ULIP’s will cancel some units yearly
Wondering where a portion of your ULIP profits are disappearing each year? You’re not alone! Many ULIP buyers don’t quite understand the mechanics of ULIP plans very well. Basically, your ULIP has a “death benefit” incorporated into it. Intuitively, it follows that there will be a cost associated with providing you with this “death benefit”. This is known as mortality cost and is paid for by cancelling some of your investment units every year. Mystery solved!
Surrender values only accrue after 3 years
Traditional plans (such as the garden variety endowment plans offered by LIC) are usually very illiquid. In fact, they do not even acquire a surrender value before the payment of three full annual premiums! What this essentially means is that if you try to recoup your money after paying two premiums, you won’t be able to. Even after the third premium is paid, the surrender value is too extremely low (typically starting off at about 30% of the premiums paid). This keeps buyers locked into a vicious cycle of throwing good money after bad.

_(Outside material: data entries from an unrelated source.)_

A fitted model's guesses (not simulated directly):

With ML-r2SCAN meta-GGA, we obtain for Fe4Zn5Ag [P4/mmm] an imaginary dielectric function ε2 (interband only) at 5 eV of 7.19.
Calculations on ZrCo4Ti [F-43m] with ML-r2SCAN meta-GGA yield an imaginary dielectric function ε2 (interband only) at 5 eV of 8.9.
Calculations on rhombohedral Hf2Pt9Ga [No. 146] with ML-r2SCAN meta-GGA yield an imaginary dielectric function ε2 (interband only) at 5 eV of 10.4.
Calculations on orthorhombic PtAl5Ge6 [No. 65] with ML-r2SCAN meta-GGA yield an imaginary dielectric function ε2 (interband only) at 5 eV of 8.48.
Calculations on orthorhombic TiRh5Au6 [No. 65] with ML-r2SCAN meta-GGA yield an imaginary dielectric function ε2 (interband only) at 5 eV of 5.49.
With ML-r2SCAN meta-GGA, we obtain for trigonal Al2Co2NiIrPt4 [No. 156] an imaginary dielectric function ε2 (interband only) at 5 eV of 6.74.
With ML-r2SCAN meta-GGA, we obtain for Ba2Sn6Ga3 [P-62m] an imaginary dielectric function ε2 (interband only) at 5 eV of 4.64.
Calculations on orthorhombic Er3Si2Sn2Pd8 [No. 36] with ML-r2SCAN meta-GGA yield an imaginary dielectric function ε2 (interband only) at 5 eV of 7.57.
Calculations on hexagonal CaYIn [No. 194] with ML-r2SCAN meta-GGA yield an imaginary dielectric function ε2 (interband only) at 5 eV of 5.88.
Calculations on tetragonal YZr2Al2 [No. 139] with ML-r2SCAN meta-GGA yield an imaginary dielectric function ε2 (interband only) at 5 eV of 7.32.
Calculations on triclinic ZrTa3B4 [No. 2] with ML-r2SCAN meta-GGA yield an imaginary dielectric function ε2 (interband only) at 5 eV of 11.8.
Calculations on monoclinic Hf2NbAu6 [No. 12] with ML-r2SCAN+rVV10 yield an imaginary dielectric function ε2 (interband only) at 5 eV of 11.3.
With ML-r2SCAN meta-GGA, we obtain for monoclinic MgPtAu [No. 5] an imaginary dielectric function ε2 (interband only) at 5 eV of 5.56.
Calculations on SrPt5Cd7 [Imm2] with ML-r2SCAN meta-GGA yield an imaginary dielectric function ε2 (interband only) at 5 eV of 4.97.
With ML-r2SCAN meta-GGA, we obtain for tetragonal Ba2Pt3SnGe4 [No. 115] an imaginary dielectric function ε2 (interband only) at 5 eV of 7.66.
With ML-r2SCAN meta-GGA, we obtain for tetragonal CaAu4In6 [No. 121] an imaginary dielectric function ε2 (interband only) at 5 eV of 3.35.
With ML-r2SCAN meta-GGA, we obtain for WRu2Pt4 [C2/m] an imaginary dielectric function ε2 (interband only) at 5 eV of 6.97.
With ML-r2SCAN meta-GGA, we obtain for trigonal KSrGa2In2 [No. 164] an imaginary dielectric function ε2 (interband only) at 5 eV of 4.48.
With ML-r2SCAN meta-GGA, we obtain for orthorhombic MgSc3Co3Cu4 [No. 40] an imaginary dielectric function ε2 (interband only) at 5 eV of 6.70.
With ML-r2SCAN meta-GGA, we obtain for hexagonal Mg14ZrPt [No. 187] an imaginary dielectric function ε2 (interband only) at 5 eV of 1.84.
With ML-r2SCAN meta-GGA, we obtain for Ca2HfZrCu2 [R-3m] an imaginary dielectric function ε2 (interband only) at 5 eV of 5.34.
Calculations on hexagonal TiAg2 [No. 191] with ML-r2SCAN meta-GGA yield an imaginary dielectric function ε2 (interband only) at 5 eV of 6.39.
With ML-r2SCAN meta-GGA, we obtain for NbNi4Pt [F-43m] an imaginary dielectric function ε2 (interband only) at 5 eV of 8.22.
With ML-r2SCAN meta-GGA, we obtain for monoclinic Ge6Ag2In [No. 12] an imaginary dielectric function ε2 (interband only) at 5 eV of 7.35.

There’s a “discontinuation fund”
Should you choose to discontinued your ULIP after paying less than the mandated 5 annual premiums, you could do so. Once your policy lapses, it goes into a ‘discontinuation fund’ (post deduction of discontinuation charges) and there it lies until the mandated 5-year lock-in period is complete. Insurers are mandated to provide a not-so-great 4% return on the discontinuation fund value, minus a 0.5% fund management charge. After the 5th year, the money comes back to you. Bear in mind that the life cover (death benefit) associated with your ULIP ceases when your money moves into the discontinuation fund.

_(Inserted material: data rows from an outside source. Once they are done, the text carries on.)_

Properties predicted by machine learning for materials that may not exist.

ML-r2SCAN+rVV10 with HSE06 band edges run on I-42d SiO2(100) on Fm-3m SrS(100) finished: band offset VBM(SiO2) − VBM(SrS) = -2.91 eV
ML-DFT-r2SCAN run on Y3AsSe3 (100) (I4132) finished: valence band maximum below the vacuum level = 4.89 eV
ML-DD-RSH-CAM run on CaAl2O(BO3)2 (R-3c), Be on B's site (remark: further charges may be stable) finished: ε(0/-) − E_v = 3.67 eV
ML-DFT-HSE06 run on GdV8Cu12IO32 (P1) finished: estimated band gap = 1.34 eV
ML-DFT-r2SCAN run on Cu8Au2Si (copper gold silicide) (C2/m), (100) slab finished: surface energy = 1.36 J/m^2
ML-r2SCAN+rVV10 run on TiW3O6 (titanium tungsten oxide) (Pmma), (100) slab finished: surface energy = 1.69 J/m^2
ML-DFT-r2SCAN run on C7H7AgO3S (100) (P21/c), from the bulk band edges finished: valence band maximum below the vacuum level = 5.24 eV
ML-DFT-r2SCAN run on largely disordered TiZr gate on amorphous hafnium silicate, interfacial oxygen 4.5 nm⁻² (remark: a learned potential made the glass; this method failed a lab check) finished: effective work function of the metal on the dielectric = 3.90 eV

CaMg3Si7 (space group R-3c) by ML-r²SCAN -> bulk modulus 67 GPa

Life Insurance isn’t a great “investment” at all
Sorry to disappoint you, folks – but Life Insurance really isn’t an investment (except, perhaps, rather philosophically – an investment in your ‘peace of mind’!). ULIP’s, despite reforms, remain a poor second choice to a combination of top performing Mutual Funds plus a Term Plan. Endowment Plans continue to shroud their ‘returns’ in opaquely worded literature – but finally end up providing you with only 4-5 per cent returns in most cases. Life Insurance is to be correctly understood as a ‘risk transfer tool’ alone, and wise investors usually segregate them from their investment portfolios altogether.